Art is about giving the viewer and impression of something. You don't have to know how the subject actually works in fine detail beyond what is seen, you just have to know how to make it look like it works like one would expect.
The puzzle piece that Anon #2 is missing is the fact that "art" runs in a spectrum from two polar ends that I'll call PRODUCTION ART and FINE ART. Production art includes primarily artwork that is itself a component for a larger work. Concept art, texturing, backgrounds, 3D models, character design, etc. These are meant to not exist as standalone pieces and so they must include extra visual information in a very tight manner because it's part of a pipeline with other artists. And in the current time, these artists are from wildly different cultural contexts and can be morons, so you must be very explicit to avoid miscommunications.
Fine art on the other end, is art intended to be what it is. It is the full art piece, the intended audience is... the audience, not other artists you work with. You don't need to know precisely how something works if you are only showing it in the manners that your piece requires.
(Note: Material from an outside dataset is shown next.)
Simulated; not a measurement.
{"subject": "Segregation of Ti to the coincidence interface of Cu(111) with Ta-terminated trigonal Ta2N(0001)", "series": ["Guests at the coincidence interface of Cu(111) with Ta-terminated trigonal Ta2N(0001), in which the guest changes", "Ti at the interfaces of Cu (fcc), in which the other material or the faces that meet changes"], "method": "Plane-wave PAW r²SCAN, at a cutoff of 510 eV, with no spin–orbit coupling, zero-point energy or entropy. The periodic cell has 145 sites and one guest for every 0.72 nm² of the interface, 9.1 Å from its images. Its size is fixed, and its second interface, whose atoms are held, is 14.7 Å away across the Cu. The learned potential PET-MAD proposed forms at the interface from 25 starts. r²SCAN relaxed 7 of those forms, mostly the likeliest to be lowest. The perfect crystal, in a cell of 108 sites, was searched likewise. The starts had the guest both on sites and in holes, and an atom that it replaces goes to the perfect crystal. A guest beside a vacancy wasn't tried, and a large one may lie lower there. Nor was it tried on the sites of the Ta2N or inside that, where it may lie lower. Relaxations ran to 0.015 eV/Å, looser than the program's default, on 6 k-points with a Gaussian smearing of 0.25 eV. Each energy is a single point on 34 k-points, at a smearing of 0.15 eV, with a search for lower electronic states, extrapolated to no smearing. In those the program solves a few k-points and interpolates to the rest, which isn't its default, and the search's trials take a coarser mesh. The other cells' meshes are about as dense. The other methods are such single points on r²SCAN's lowest structures, scaled to their own volume of Cu: PBEsol (480 eV, lengths × 0.9964) and RPBE (480 eV, lengths × 1.0269). Neighbours are an element's atoms up to 1.25 times as far as its nearest. A segregation energy is a form's energy less that of the guest's lowest form in the perfect crystal, so a negative one means that the interface binds it. Whether the guest would dissolve or precipitate isn't tested.", "known_errors": "In our tests on 6 cases at interfaces, twice the area moved the lowest segregation energy by 0.04 eV on average (8% of the mean size, and at most 0.11 eV), and the change in the work of separation by 0.07 eV on average (8% of the mean size, and at most 0.18 eV). Harder searches on other potentials found a form over 0.05 eV lower, in the bulk or at the interface, in none of 20 random cases, and on the faces in 4 of 20. None of those tests had a compound wire or SiO2.", "lab_check": "Too few measurements could be compared to pass or fail our segregation energies at interfaces. Against the only one, a loosely measured enthalpy at Al's interface with Al₂O₃, r²SCAN bound the guest too weakly, by 57% of the measured size.", "clean_interface": {"method": "r²SCAN", "surface_cells_of_wire_and_partner": [13, 9], "angle_between_their_shortest_lattice_vectors_deg": 13.9, "wire_strain_percent": 0, "partner_principal_strains_percent": [-1.2, -1.2], "wire_thickness_A": 14.7, "partner_thickness_A": 9.8, "wire_atoms_in_a_full_layer": 13, "wire_atoms_added_at_the_interface": 0, "wires_outer_layers": [{"atoms": 13, "spacing_from_the_partners_first_layer_A": 2.23}], "pairs_across_the_interface": {"Cu-N": {"shortest_A": 3.5}, "Cu-Ta": {"shortest_A": 2.48, "within_3.62_A": {"pairs_per_nm2": 51.4, "mean_A": 2.85}}}, "work_of_separation_J_m2": 3.96, "work_of_parting_one_layer_within_the_wire_J_m2": 2.92, "found_by": "learned potentials' searches over translations and the number of the wire's atoms, with the lowest forms relaxed in r²SCAN. The orientation and termination were chosen, and the interface was kept sharp."}, "in_the_perfect_crystal": [{"form": "in place of Cu", "r²SCAN": {"site_without_the_guest": {"neighbours": "12 Cu at a mean 2.53 Å", "Voronoi_volume_A3": 11.4}, "guest_to_neighbours_A": {"Cu": [2.57, 2.57, 2.57, 2.57, 2.57, 2.57, 2.57, 2.57, 2.57, 2.57, 2.57, 2.57]}, "guest_Voronoi_volume_A3": 12.0, "largest_move_of_the_host_A": 0.04, "guest_Bader_charge_e": 1.39, "guest_Hirshfeld_moment_muB": 0.0}, "PBEsol": {"guest_Hirshfeld_moment_muB": 0.0}, "RPBE": {"guest_Hirshfeld_moment_muB": 0.0}}], "at_the_interface": [{"form": "in place of Cu, 1.1 Å from the plane (the roomiest site)", "such_places_per_nm2": 4.17, "r²SCAN": {"site_without_the_guest": {"neighbours": "9 Cu at a mean 2.56 Å and 2 Ta at a mean 2.74 Å", "Voronoi_volume_A3": 12.6}, "guest_to_neighbours_A": {"Cu": [2.49, 2.5, 2.52, 2.54, 2.55, 2.56, 2.57, 2.72, 2.9], "Ta": [2.66, 2.98, 3.23]}, "guest_Voronoi_volume_A3": 13.3, "largest_move_of_the_host_A": 0.15, "guest_Bader_charge_e": 1.26, "guest_Hirshfeld_moment_muB": 0.0, "segregation_energy_eV": -0.4}, "PBEsol": {"guest_Hirshfeld_moment_muB": 0.0}, "RPBE": {"guest_Hirshfeld_moment_muB": 0.0}}, {"form": "in place of Cu, 1.1 Å from the plane", "such_places_per_nm2": 4.17, "r²SCAN": {"site_without_the_guest": {"neighbours": "8 Cu at a mean 2.52 Å and 3 Ta at a mean 2.82 Å", "Voronoi_volume_A3": 12.5}, "guest_to_neighbours_A": {"Cu": [2.44, 2.51, 2.55, 2.57, 2.59, 2.6, 2.6, 2.65, 2.87], "Ta": [2.77, 2.84, 3.09]}, "guest_Voronoi_volume_A3": 13.3, "largest_move_of_the_host_A": 0.16, "guest_Bader_charge_e": 1.26, "guest_Hirshfeld_moment_muB": 0.0, "segregation_energy_eV": -0.35}}, {"form": "in place of Cu, 1.1 Å from the plane", "such_places_per_nm2": 4.17, "r²SCAN": {"site_without_the_guest": {"neighbours": "9 Cu at a mean 2.57 Å and 2 Ta at a mean 2.71 Å", "Voronoi_volume_A3": 12.6}, "guest_to_neighbours_A": {"Cu": [2.48, 2.51, 2.51, 2.53, 2.55, 2.57, 2.64, 2.72, 2.82], "Ta": [2.63, 3.0]}, "guest_Voronoi_volume_A3": 13.3, "largest_move_of_the_host_A": 0.16, "guest_Bader_charge_e": 1.25, "guest_Hirshfeld_moment_muB": 0.0, "segregation_energy_eV": -0.29}}, {"form": "in place of Cu, 3.1 Å from the plane", "such_places_per_nm2": 1.39, "r²SCAN": {"site_without_the_guest": {"neighbours": "12 Cu at a mean 2.55 Å", "Voronoi_volume_A3": 11.8}, "guest_to_neighbours_A": {"Cu": [2.57,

These do overlap - the final result of a production is often a fine art piece (assuming it's not an advertisement or other variant of art-in-service of some other goal), but it is almost exclusively the responsibility of whoever is at the top in charge. This can be the director or the producer. It's whoever has the most control over the final work, and often producers are just funding it with select requirements and changes.
Most internet artists have not learned how to make fine art. They learned from production artists and make production art and then wonder why their boring shit with too much lore/detail isn't resonating with anyone but other artists.
Some reject this but end up with a child's surface-level understanding of postmodernism, making art that says nothing. Personal graffiti.